BAD COMPANY, directed by Joel Schumacher, written by Jason Richman and Michael Browning, 111 minutes, rated PG-13.

Another week, another nuclear weapon, another dirty Hollywood bomb. Ka-fizzle.

This time out the film in question isn’t “The Sum of All Fears” but Joel Schumacher’s “Bad Company,” an appropriately titled comedic thriller that doesn’t star Ben Affleck as the hotshot on which our national safety and security hinges but, instead features the comedian Chris Rock.

Allow me to wipe that tear from your eye.

Produced by Jerry Bruckheimer and written by Jason Richman and Michael Browning, “Bad Company” is a mismatched buddy movie that asks audiences to suspend disbelief to such an absurd degree, they might hang themselves trying.

Originally set to hit theaters just weeks after Sept. 11, “Bad Company” was swiftly shelved and its release date pushed back until June 7, which just happens to be the very week the official cleanup ended on what was once the World Trade Center towers.

No, Disney’s Touchstone Pictures can’t get a break with this film – and, considering its movie is all about mining laughs from a plot to blow up Manhattan, they don’t deserve one.

In the film, Anthony Hopkins is Oakes, a gum-snapping, toothpick-chewing CIA agent eager to prevent a Yugoslav terrorist named Dragan (Matthew Marsh) from purchasing a nuclear weapon from a Russian Mafiosi named Adrik Vas (Peter Stormare).

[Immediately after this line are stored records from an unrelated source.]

DFT results

We ran HSE06 on cubic ZnMnIn2F6 in #225 (under uniaxial strain of -3% in the [110] direction) and found that its calculated Eg is 3.62 eV.
In the lab, unstrained WC (P-6m2) shows a band gap of 0 eV (a metal, no gap). We ran HSE06 on α-tungsten monocarbide (under uniaxial strain of -1.5% in the [11-20] direction) and found that its calculated Eg is 0.00 eV.
We ran r2SCAN+D4 on tetragonal Bi2Yb4O in #139 (remark: doubtful: it includes the strain energy of another functional's geometry) and found that its ΔEf is -1.94 eV atom⁻¹.
We ran PET-OMat-S (machine-learned potential) on tetragonal Al4Nb2Sc in #139 and found that its min. optical phonon freq. at Γ (imag. as negative) is 129.5 cm^-1.
When rhombohedral lithium aluminum disulfide (LiAlS2) in #160 is calculated with r²SCAN, the threshold energy for strong absorption (10 per micrometer) is 4.907 eV, the reflectivity at 589 nm is 16.71 %, the refractive index n (λ = 589 nm) is 2.383, the optical constant k at λ = 589 nm is 0.000, the refractive index n (λ = 193 nm) is 3.174 and the optical constant k at λ = 193 nm is 1.940.
We ran PBEsol on monoclinic ZnHgSe2 in #8 (ordering with Cm symmetry, 54% of pairs unlike) and found that its volume is 25.5 Å^3/atom.
We ran rev-vdW-DF2 on orthorhombic Bi2S2Te in #71 and found that its ΔEf is -0.24 eV atom⁻¹.
We ran DD-RSH-CAM on tetragonal ZrCa2O4 in #139 and found that its calculated Eg is 5.95 eV.
When MgZn3Te4 in P3m1 is calculated with PBEsol, the electron effective mass is 0.10 m₀.
We ran PET-OMat-S (machine-learned potential) on tetragonal Sc5Sb4Se in #87 and found that its bulk modulus is 67 GPa.
When rhombohedral Ta2Pb2BaO8 in #160 is calculated with HSEsol, the calculated Eg is 4.82 eV.
We ran PET-MAD-S 1.6+D3(BJ) (machine-learned potential) on orthorhombic C4H10N2O4 in #56 (under biaxial strain of +2% in the (010) plane) and found that its strain energy per atom is 0.502 meV/atom and its mean biaxial stress (tension positive) is 0.456 GPa.
We ran TASK on hexagonal OsO2F4 in #169 (under biaxial strain of +1.5% in the (0001) plane) and found that its calculated minimum direct energy gap is 2.545 eV.
When SnAs4Se7 in P-3m1 is calculated with HSE06, the calculated minimum direct energy gap is 0.613 eV.
We ran revTPSS on monoclinic Mg3AsCl3 in #6 and found that its electron effective mass is 0.33 m₀.
When KGaTe2 in I-42d (on the lattice of AgGaTe2) is calculated with MN15, the calculated minimum direct energy gap is 4.161 eV.
Experimentally, Co0.75Mn0.25 (alloy, Fm-3m) has an ordered moment of 0.6 μB (for Co, average moment). When MnCo3 in P4/mmm is calculated with LDA, the DOS near EF (about ±0.2 eV) is 1.600 states/eV per atom, the spin polarization near the Fermi level is -24.79 % and the largest local magnetic moment (spin contribution) is 2.579 Bohr magnetons.
We ran SevenNet-0 (machine-learned potential) on monoclinic PbTl2Ge2Te4 in #12 and found that its bulk modulus is 15 GPa.
When tetragonal Rh5IrTi2 in #139 is calculated with HSE06 (remark: doubtful: it includes the strain energy of another functional's geometry), the ΔEf is -0.81 eV atom⁻¹.
We ran r²SCAN on Ba4CaTe5 in R-3m and found that its calculated Eg is 1.90 eV.
We ran r2SCAN-L on Sc5GeS4 in I4/m (remark: doubtful: it includes the strain energy of another functional's geometry) and found that its ΔEf is -1.83 eV atom⁻¹.
When cubic HgPdZrMg in #216 is calculated with r²SCAN, the C44 is 47.34 GPa, the ν_VRH is 0.372, the vL (polycrystal) is 4.108 km/s, the transverse sound velocity vt of the polycrystalline aggregate is 1.854 km/s and the elastic Debye temperature θD is 233.8 K.
When rhombohedral Co3FeSc2 in #166 (under biaxial strain of +0.8% in the (0001) plane) is calculated with PBEsol, the lattice parameter a is 4.913 Å, the mass per unit volume is 6.760 g/cm³, the avg. NN distance rNN is 2.493 Å, the shortest Fe–X distance (X in the first shell) is 2.367 Å, the maximum first-shell bond length around iron is 2.367 Å and the out-of-plane strain ε⊥ for the (0001) orientation is -0.349 %.
We ran vdW-DF-cx on CBr3F in Pnma (remark: doubtful) and found that its electron effective mass is 1.38 m₀.
We ran HSE06 on Pu4SeS3 in Pm-3m (+0.8% biaxial strain in the (001) plane) and found that its calculated Eg is 0.00 eV.
In experiments on unstrained NiS (P63/mmc), the volume is 13.60 Å³/atom (diffraction). When α-NiS in P63/mmc (-2.25% biaxial strain in the (0001) plane) is calculated with r²SCAN, the volume is 12.9 Å^3/atom.
When rhombohedral Li5HF4 in #166 (+4.5% (0001) biaxial strain, out-of-plane dimension fixed) is calculated with HSE06, the calculated minimum direct energy gap is 6.827 eV, the directionally averaged hole effective mass (harmonic mean) is 1.496 m₀, the strain energy per atom is 14.64 meV/atom and the mean biaxial stress (tension positive) is 6.426 GPa.
When rhombohedral Ca2TlKBr6 in #146 is calculated with PET-OMAD-S (machine-learned potential), the volume is 33.9 Å^3/atom.
When hexagonal Co5Ir in #189 (+3.6% shear, axes [1-100] and [0001]) is calculated with PBEsol, the DOS near EF (about ±0.2 eV) is 1.230 states/eV per atom, the spin polarization near the Fermi level is -8.50 %, the largest local magnetic moment (spin contribution) is 1.652 Bohr magnetons, the strain energy per atom is 5.130 meV/atom and the shear component of the stress tensor is 4.085 GPa.
Measurements on unstrained NbTe2 (C2/m) find a band gap of 0 eV (a metal, no gap). When NbTe2 in P63/mmc (+2% biaxial strain in the (0001) plane, other dimensions held) is calculated with HSE06+D3(BJ), the calculated Eg is 0.00 eV.
When BaAl2ZrO6 in R-3 is calculated with revTPSS (remark: doubtful), the directionally averaged hole effective mass (harmonic mean) is 2.189 m₀.
We ran HSE06 on orthorhombic Hg4BeSe3S2 in #44 and found that its calculated Eg is 0.36 eV.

TiLaTlO4 (space group No. 129) | r2SCAN+rVV10 | mean Bader charge (Tl) 0.74 e | mean Bader charge (La) 2.12 e | mean Bader charge (Ti) 2.28 e | mean Bader charge (O) -1.28 e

Computed values

crystal	space group	theory	Drude plasma energy ħΩ_p [eV]	rms band velocity at the Fermi level [×10⁵ m/s]	figure of merit ρ<sub>0λ</sub> [×10⁻¹⁶ Ω m²]	lowest free-carrier plasma energy [eV]	largest principal plasma frequency [eV]	product of resistivity and electron mean free path along the most favourable axis [×10⁻¹⁶ Ω m²]
K<sub>3</sub>Po<sub>2</sub>S	#189	r²SCAN+rVV10	3.59	6.42	44.3	0.38	6.20	15.7
PbY<sub>5</sub>Te<sub>4</sub>	#87	r²SCAN+rVV10	4.08	6.56	20.7	3.84	4.54	16.6
MgGaBi2	P4/mmm	r²SCAN+rVV10	7.76	10.5	9.14	7.38	8.45	8.40
V4GaC2As	P-6m2	r2SCAN	3.42	3.17	14.4	1.99	3.95	10.8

DFT results

Within DFT-r2SCAN, chalcopyrite BeSnAs2 (I-42d) (at 300 K) is found to have a lattice thermal conductivity of 26 W/(m K), a lattice contribution to thermal conductivity in the isotopically pure limit of 28 W/(m K), a lattice thermal conductivity at a grain size of 100 nm of 8.8 W/(m K), a thermal diffusivity α (lattice only) of 16 mm²/s, a constant-volume heat capacity of 1.63 MJ/(m³ K) and an anharmonic phonon linewidth as a percentage of phonon frequency (weighted by heat capacity) of 0.27. Within DFT-r2SCAN, BaMn2As2 (barium manganese arsenide) (I4/mmm) (600 K) is found to have a lattice thermal conductivity of 1.8 W/(m K), a lattice contribution to thermal conductivity in the isotopically pure limit of 1.8 W/(m K), a lattice thermal conductivity at a grain size of 100 nm of 1.5 W/(m K), a thermal diffusivity α (lattice only) of 1.0 mm²/s, a constant-volume heat capacity of 1.75 MJ/(m³ K) and an anharmonic phonon linewidth as a percentage of phonon frequency (weighted by heat capacity) of 2.8. Within DFT-r2SCAN, Ti2Ru3As2 (R3m) (at 600 K) is found to have a lattice thermal conductivity κ_L in the a direction of 5.9 W/(m K), a phonon thermal conductivity along b of 5.9 W/(m K) and a phonon thermal conductivity parallel to c of 4.4 W/(m K). PdCaTe (P63/mmc) (300 K) was studied in DFT-r2SCAN, where its lattice thermal conductivity κ_L in the a direction equals 1.4 W/(m K), its phonon thermal conductivity along b equals 1.4 W/(m K) and its phonon thermal conductivity parallel to c equals 0.74 W/(m K). Within r2SCAN+rVV10, CaBi2S4 (Pnma) (at 300 K) is found to have a lattice thermal conductivity of 1.5 W/(m K), a lattice contribution to thermal conductivity in the isotopically pure limit of 1.5 W/(m K), a lattice thermal conductivity at a grain size of 100 nm of 1.2 W/(m K), a thermal diffusivity α (lattice only) of 0.98 mm²/s, a constant-volume heat capacity of 1.56 MJ/(m³ K) and an anharmonic phonon linewidth as a percentage of phonon frequency (weighted by heat capacity) of 4.1. NaMnSb (P4/nmm) (at 300 K) was studied in DFT-r2SCAN, where its lattice thermal conductivity κ_L in the a direction equals 4.1 W/(m K), its phonon thermal conductivity along b equals 4.1 W/(m K) and its phonon thermal conductivity parallel to c equals 1.8 W/(m K). Hf2Te (C2/m) (at 600 K) was studied in DFT-r2SCAN (remark: metallic, and in good metals electrons carry most of the heat; by r2SCAN, their part is 6.3 W/(m K) at 300 K; the lattice part leaves out scattering by electrons, so may be too high), where its lattice thermal conductivity κ_L in the a direction equals 1.4 W/(m K), its phonon thermal conductivity along b equals 2.1 W/(m K) and its phonon thermal conductivity parallel to c equals 1.6 W/(m K). HfZrS6 (Pm) (at 600 K) was studied in r2SCAN+rVV10, where its lattice thermal conductivity equals 5.2 W/(m K), its lattice contribution to thermal conductivity in the isotopically pure limit equals 5.2 W/(m K), its lattice thermal conductivity at a grain size of 100 nm equals 3.5 W/(m K), its thermal diffusivity α (lattice only) equals 2.7 mm²/s, its constant-volume heat capacity equals 1.94 MJ/(m³ K) and its anharmonic phonon linewidth as a percentage of phonon frequency (weighted by heat capacity) equals 3.1. Within r2SCAN+rVV10, 2H-WSe2 (P63/mmc) (at 600 K) is found to have a lattice thermal conductivity κ_L in the a direction of 28 W/(m K), a phonon thermal conductivity along b of 28 W/(m K) and a phonon thermal conductivity parallel to c of 1.1 W/(m K). Within DFT-r2SCAN, SrGeN2 (C2/c) (600 K) is found to have a lattice thermal conductivity κ_L in the a direction of 2.1 W/(m K), a phonon thermal conductivity along b of 2.1 W/(m K) and a phonon thermal conductivity parallel to c of 1.2 W/(m K). Within DFT-r2SCAN, 2H delafossite silver aluminium oxide (600 K) is found to have a lattice thermal conductivity κ_L in the a direction of 19 W/(m K), a phonon thermal conductivity along b of 19 W/(m K) and a phonon thermal conductivity parallel to c of 16 W/(m K). La2Hf2O5Te2 (I4/mmm) (at 300 K) was studied in r2SCAN+rVV10, where its lattice thermal conductivity κ_L in the a direction equals 9.6 W/(m K), its phonon thermal conductivity along b equals 9.6 W/(m K) and its phonon thermal conductivity parallel to c equals 2.4 W/(m K). Within DFT-r2SCAN, Ru7Mo (P-6m2) (600 K) (remark: metallic, and in good metals electrons carry most of the heat; by r2SCAN, their part is 56 W/(m K) at 300 K; the lattice part leaves out scattering by electrons, so may be too high) is found to have a lattice thermal conductivity of 14 W/(m K), a lattice contribution to thermal conductivity in the isotopically pure limit of 17 W/(m K), a lattice thermal conductivity at a grain size of 100 nm of 11 W/(m K), a thermal diffusivity α (lattice only) of 4.8 mm²/s, a constant-volume heat capacity of 2.96 MJ/(m³ K) and an anharmonic phonon linewidth as a percentage of phonon frequency (weighted by heat capacity) of 0.51. Within r2SCAN+U, Mg30ZnFeO32 (P4/mmm) (at 600 K) is found to have a lattice thermal conductivity κ_L in the a direction of 13 W/(m K), a phonon thermal conductivity along b of 13 W/(m K) and a phonon thermal conductivity parallel to c of 14 W/(m K). Within r2SCAN+U, CoSnO3 (R-3) (at 600 K) is found to have a lattice thermal conductivity of 5.1 W/(m K), a lattice contribution to thermal conductivity in the isotopically pure limit of 5.1 W/(m K), a lattice thermal conductivity at a grain size of 100 nm of 3.6 W/(m K), a thermal diffusivity α (lattice only) of 1.5 mm²/s, a constant-volume heat capacity of 3.38 MJ/(m³ K) and an anharmonic phonon linewidth as a percentage of phonon frequency (weighted by heat capacity) of 3.6. Within DFT-r2SCAN, Ni3Ti-type Pd3Ti (600 K) (remark: metallic, and in good metals electrons carry most of the heat; by r2SCAN, their part is 20 W/(m K) at 300 K; the lattice part leaves out scattering by electrons, so may be too high) is found to have a lattice thermal conductivity of 2.2 W/(m K), a lattice contribution to thermal conductivity in the isotopically pure limit of 2.2 W/(m K), a lattice thermal conductivity at a grain size of 100 nm of 2.0 W/(m K), a thermal diffusivity α (lattice only) of 0.78 mm²/s, a constant-volume heat capacity of 2.77 MJ/(m³ K) and an anharmonic phonon linewidth as a percentage of phonon frequency (weighted by heat capacity) of 3.2. GaMgON (Pca21) (300 K) was studied in DFT-r2SCAN, where its lattice thermal conductivity κ_L in the a direction equals 55 W/(m K), its phonon thermal conductivity along b equals 41 W/(m K) and its phonon thermal conductivity parallel to c equals 65 W/(m K). Al2Ge2O7 (C2/c) (300 K) was studied in DFT-r2SCAN, where its lattice thermal conductivity κ_L in the a direction equals 12 W/(m K), its phonon thermal conductivity along b equals 12 W/(m K) and its phonon thermal conductivity parallel to c equals 12 W/(m K). Sc2TeS2 (Immm) (at 300 K) was studied in r2SCAN+rVV10, where its lattice thermal conductivity equals 7.1 W/(m K), its lattice contribution to thermal conductivity in the isotopically pure limit equals 7.3 W/(m K), its lattice thermal conductivity at a grain size of 100 nm equals 4.2 W/(m K), its thermal diffusivity α (lattice only) equals 4.7 mm²/s, its constant-volume heat capacity equals 1.53 MJ/(m³ K) and its anharmonic phonon linewidth as a percentage of phonon frequency (weighted by heat capacity) equals 3.3. La8O8Te3Se (P4/mmm) (at 300 K) was studied in DFT-r2SCAN, where its lattice thermal conductivity equals 6.0 W/(m K), its lattice contribution to thermal conductivity in the isotopically pure limit equals 6.1 W/(m K), its lattice thermal conductivity at a grain size of 100 nm equals 4.7 W/(m K), its thermal diffusivity α (lattice only) equals 3.6 mm²/s, its constant-volume heat capacity equals 1.67 MJ/(m³ K) and its anharmonic phonon linewidth as a percentage of phonon frequency (weighted by heat capacity) equals 1.9. MnSrAsF (P4/nmm) (600 K) was studied in DFT-r2SCAN, where its lattice thermal conductivity equals 3.2 W/(m K), its lattice contribution to thermal conductivity in the isotopically pure limit equals 3.2 W/(m K), its lattice thermal conductivity at a grain size of 100 nm equals 2.4 W/(m K), its thermal diffusivity α (lattice only) equals 1.5 mm²/s, its constant-volume heat capacity equals 2.10 MJ/(m³ K) and its anharmonic phonon linewidth as a percentage of phonon frequency (weighted by heat capacity) equals 2.9. Ag2TiTeO6 (R3) (at 300 K) was studied in DFT-r2SCAN, where its lattice thermal conductivity equals 1.5 W/(m K), its lattice contribution to thermal conductivity in the isotopically pure limit equals 1.5 W/(m K), its lattice thermal conductivity at a grain size of 100 nm equals 1.4 W/(m K), its thermal diffusivity α (lattice only) equals 0.62 mm²/s, its constant-volume heat capacity equals 2.46 MJ/(m³ K) and its anharmonic phonon linewidth as a percentage of phonon frequency (weighted by heat capacity) equals 4.0. Within r2SCAN+rVV10, ZnSr2SbP (Cmc21) (600 K) is found to have a lattice thermal conductivity of 1.1 W/(m K), a lattice contribution to thermal conductivity in the isotopically pure limit of 1.1 W/(m K), a lattice thermal conductivity at a grain size of 100 nm of 0.92 W/(m K), a thermal diffusivity α (lattice only) of 0.78 mm²/s, a constant-volume heat capacity of 1.42 MJ/(m³ K) and an anharmonic phonon linewidth as a percentage of phonon frequency (weighted by heat capacity) of 3.8. VLa3O6 (Cmc21) (600 K) was studied in r2SCAN+U, where its lattice thermal conductivity κ_L in the a direction equals 1.6 W/(m K), its phonon thermal conductivity along b equals 1.4 W/(m K) and its phonon thermal conductivity parallel to c equals 1.9 W/(m K).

His key man in the operation was Kevin Pope (Rock), a refined agent posing as an antiques dealer whose life is snuffed early in the film. For Oakes, tracking down Kevin’s twin brother, Jake Hayes (Rock), to complete the deal isn’t the problem. Instead, the problem rests in getting him to do the job competently – which, ironically, also can be said for director Schumacher.

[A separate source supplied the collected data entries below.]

Simulation summary

Crystal & Space group & Method & Result \\
\hline
Ca2CrO4(IO3)2·H2O & P21/c & r2SCAN + SOC & r2SCAN band gap with spin-orbit coupling 3.15 eV \\
NbBa$_3$NaO$_6$ & R-3c & r2SCAN shifted to the HSE06 gap & ordinary-ray index of refraction at a wavelength of 589 nm 2.03; n (E ∥ c, λ = 589 nm) 2.02 \\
First-principles data

According to HISS, 8H-zinc(II) sulfide [P6$_3$mc, No. 186] (under biaxial strain of -1.2% in the (10$\bar{1}$0) plane) has a calculated smallest direct gap of 3.982 eV, an E$_{strained}$ − E$_{unstrained}$ of 2.629 meV/atom and an average in-plane stress (tensile positive) of -1.804 GPa. Measurements on unstrained ZnS (8H, P63mc) find a band gap of 3.83 eV.
At the PET-OMAD-S (machine-learned potential) level, MgZnO$_2$ [P4/mmm, No. 123] (uniaxial [110] strain of -0.5%) shows an E$_{strained}$ − E$_{unstrained}$ of 0.146 meV/atom and a tension-positive uniaxial stress of -0.990 GPa.
At the DFT (PBEsol) level, WNbC [P$\bar{3}$m1, No. 164] shows an elastic modulus C$_{33}$ of 501.9 GPa, an elastic modulus C$_{44}$ of 132.1 GPa, an orientationally averaged unscreened plasma frequency of 5.300 eV, a Drude ħω_p (ab-plane component) of 5.229 eV, a c-axis unscreened plasma energy of 5.441 eV and a direction-averaged ρλ of 10.93 10⁻¹⁶ Ω m².
At the HSE06 hybrid DFT level, Ca2LaSe3 [C2/m] shows a mean density of states in a window of roughly ±0.4 eV centred on E$_F$ of 0.220 states/eV per atom.
At the DFT (PBEsol) level, Y2PdAg [P4/mmm] (+2% biaxial strain in the (110) plane, other dimensions held) (remark: doubtful) shows a Fermi-surface average of v$_F$ of 4.652 10⁵ m/s and an E$_{strained}$ − E$_{unstrained}$ of 9.623 meV/atom.
According to r2SCAN+rVV10, InGa$_4$P$_3$As$_2$ [R3m, No. 160] (uniaxial [11$\bar{2}$0] strain of +1%) has an E$_{strained}$ − E$_{unstrained}$ of 0.833 meV/atom and a tension-positive uniaxial stress of 1.201 GPa.
At the mTASK level, InLaTe$_2$ [R3m, No. 160] shows a direction-averaged hole mass m$_h$ (harmonic mean) of 0.255 m_0.
According to SCAN+rVV10, Lu$_2$Sc$_2$S$_4$Br$_3$Cl [Fmm2, No. 42] (remark: doubtful: the cell isn't fully relaxed) has a CBM effective mass of 1.64 m_0.
At the r2SCAN meta-GGA level, NiCo$_2$SiGe [P$\bar{6}$m2, No. 187] (pressure: 3 GPa) shows a (ρλ)_c of 14.99 10⁻¹⁶ Ω m².
According to N12, InBi$_2$AsTa$_4$O$_{16}$ [P1, No. 1] (remark: doubtful) has a direction-averaged hole mass m$_h$ (harmonic mean) of 3.801 m_0.
According to DFT-LDA, KInW2O8 [P-3m1] has an average electronic part of the relative permittivity of 2.962, a long-wavelength index of refraction (isotropic average) of 1.721 and a Δn (n$_e$ − n$_o$) of -0.040.
According to DFT (PBEsol), CaCo$_2$O$_6$ [P$\bar{3}$1m, No. 162] has a mean density of states in a window of roughly ±0.2 eV centred on E$_F$ of 0.550 states/eV per atom, a spin polarization near the Fermi level of -93.83 %, a polycrystalline shear modulus in the Voigt-Reuss-Hill approximation of 52.61 GPa, an isotropic Young's modulus in the Voigt–Reuss–Hill (VRH) scheme of 137.7 GPa, an elastic modulus C$_{11}$ of 244.3 GPa and an elastic modulus C$_{12}$ of 116.4 GPa.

Paired with Bruckheimer (“Pearl Harbor,” “The Rock,” “Armageddon”), for whom subtlety and character development are clearly as important as plausibility, Schumacher delivers a film that’s peppered with jump-cuts, explosions, car chases and some pseudowitty banter between Rock and Hopkins – all of which might have been fine had the film only backed its action with a story that wasn’t riddled with holes and with a sense of excitement that was reasonably fresh.

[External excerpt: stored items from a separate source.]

compound & space group & system & method & surface energy per unit area [J m-2] \\
\hline
Co4W2K3As6 & Immm & (105) slab & r2SCAN & 0.67 \\
CuBa2O2I & C2/m & (001) slab & r²SCAN+rVV10 & 0.31 \\
SnSc3B & Pm-3m & (100) slab & r²SCAN+rVV10 & 1.58 \\
PtIrSi & Pnma & (211) slab & r2SCAN & 2.39 \\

- WC-type RuB, calculated at 300 K: r²SCAN 50% thermal conductivity accumulation frequency 173 cm-1, 90% thermal conductivity accumulation frequency 240 cm-1
- Y₃Ni₂Ge₃ (Cmcm, No. 63): r²SCAN electron–phonon mass-enhancement parameter λ 0.28, share of the total EPC constant due to the three lowest-frequency phonon branches 10 %, superconducting critical temperature Tc 0.00 K, Tc^aniso 0.00 K, renormalized Sommerfeld coefficient γ0(1 + λep) 7.2 mJ/(K² mol of formula units), electronic density of states N(EF) for both spin directions 0.30 per eV per atom
- safflorite (CoAs₂) (Pnnm, No. 58): r²SCAN with spin–orbit coupling (remark: The undoped crystal's own electrons and holes change the coefficient by 10 μV/K or more up to 10²¹ per cm³ at 300 K, up to 10²¹ at 600 K and up to 10²¹ at 900 K, and the second set's often at heavier doping and lower temperature too. Those values, of which some even have their sign reversed, hang on the overlap, and on giving electrons and holes the same relaxation time. r2SCAN can close a real gap. HSE06 gives these bands no gap) intrinsic carrier concentration at 300 K 8.5e+21 cm⁻³, intrinsic carrier concentration at 600 K 8.5e+21 cm⁻³, intrinsic carrier concentration at 900 K 8.5e+21 cm⁻³
- YbMgGa4 (P-6m2), holes: HSE06 with spin–orbit coupling thermopower at 300 K for a doping level of 1e+18 cm⁻³ -10 uV/K, thermopower at 300 K for a doping level of 1e+19 cm⁻³ -10 uV/K, thermopower at 300 K for a doping level of 1e+20 cm⁻³ -10 uV/K, thermopower at 300 K for a doping level of 1e+21 cm⁻³ -4 uV/K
Computed values

At the PBE0-D3(BJ)/SMD//B3LYP-D4 with 12 explicit outer waters level, the aqueous half-reaction [VOCl(OH)(H2O)2] + H2O + H⁺ + e⁻ ⇌ [VCl(OH)2(H2O)3] (remark: the method's mean absolute error on like measurements is 0.19 V) shows a standard reduction potential vs. SHE of 0.34 V.

At the ωB97M-V/C-PCM//B3LYP-D4 with no outer waters and a literature proton hydration energy level, the aqueous half-reaction [Cu(C2H4N4)(H2O)5]²⁺ + e⁻ ⇌ [Cu(C2H4N4)(H2O)2]⁺ + 3 H2O (ligand, in any protonation state: 3-amino-1,2,4-triazole) (remark: the same calculation in ωB97M-V/SMD missed its lab check) shows a standard reduction potential vs. SHE of 0.94 V.

According to r²SCAN-D4/SMD//B3LYP-D4 with 12 explicit outer waters, the cathodic half-reaction converting [Mo(OH)₃(H₂O)₃]⁺ to neutral [Mo(OH)₃(H₂O)₃] in aqueous media (remark: the method's mean absolute error on like measurements is 0.30 V) has a standard reduction potential vs. SHE of -0.66 V.

At the LC-ωPBE-D3(BJ)/SMD//B3LYP-D4 with no outer waters and a literature proton hydration energy level, the aqueous half-reaction [Cu(H2PO4)(H2O)5]⁺ + e⁻ ⇌ [Cu(H2PO4)(H2O)3] + 2 H2O (ligand, in any protonation state: phosphate) (remark: the same calculation in ωB97M-V/SMD missed its lab check; the method's mean absolute error on like measurements is 0.44 V) shows a standard reduction potential vs. SHE of 0.55 V.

Schumacher does neither, but he does prove the rule – sometimes you really are as bad as the company you keep.

Grade: D

On video and DVD

KATE & LEOPOLD, directed by James Mangold, written by Mangold and Steven Rogers, 114 minutes, rated PG-13.

James Mangold’s romantic comedy “Kate & Leopold” stars Meg Ryan as Kate McKay, a quirky ad exec with an impish smile and a ditzy demeanor who could cute her way out of a mugging.

Ryan is cynical here and less high-strung than she’s been in previous films, but whether that’s because she’s bored with being adorable or because her character makes a living hawking low-fat butter substitute to weight-conscious women, is up for debate.

The film opens with Kate’s ex-boyfriend Stuart (Liev Schreiber) taking photos at a swanky party being thrown to celebrate the opening of the Brooklyn Bridge. Not a reopening of the bridge, mind you, but the actual opening. Apparently, Stuart’s found a time portal hovering atop the bridge, took a leap of faith and zipped back to 1876.

Now recording his 19th century visit with a digital camera, Stuart is having a great old time in newer New York until Leopold, the dashing Duke of Albany (Hugh Jackman), spots him at the party, chases him into the streets – and conveniently slips back to the 21st century with him.

Since the film is called “Kate & Leopold,” it doesn’t take a genius to figure out that it’s only a matter of time before Leo meets Kate and shows her what’s missing in her life: good breeding, good manners and apparently a broad chest.

Undermining the film’s engaging lightness and superior production values are lapses in logic and a mangling of history. In one scene, Leopold humiliates Kate’s boss by setting him straight on Puccini’s “La Boheme,” which didn’t appear until 1896. In another scene, he inexplicably knows the words to “The Pirates of Penzance,” which was written in 1879. Later, he mentions Jack the Ripper, who left his marks in 1888.

Lucky for Mangold that he has Jackman, who carries the picture, and a fun supporting turn from Breckin Meyer as Kate’s equally quirky brother.

Otherwise, without them, “Kate & Leopold” wouldn’t have had a spittoon to spit in.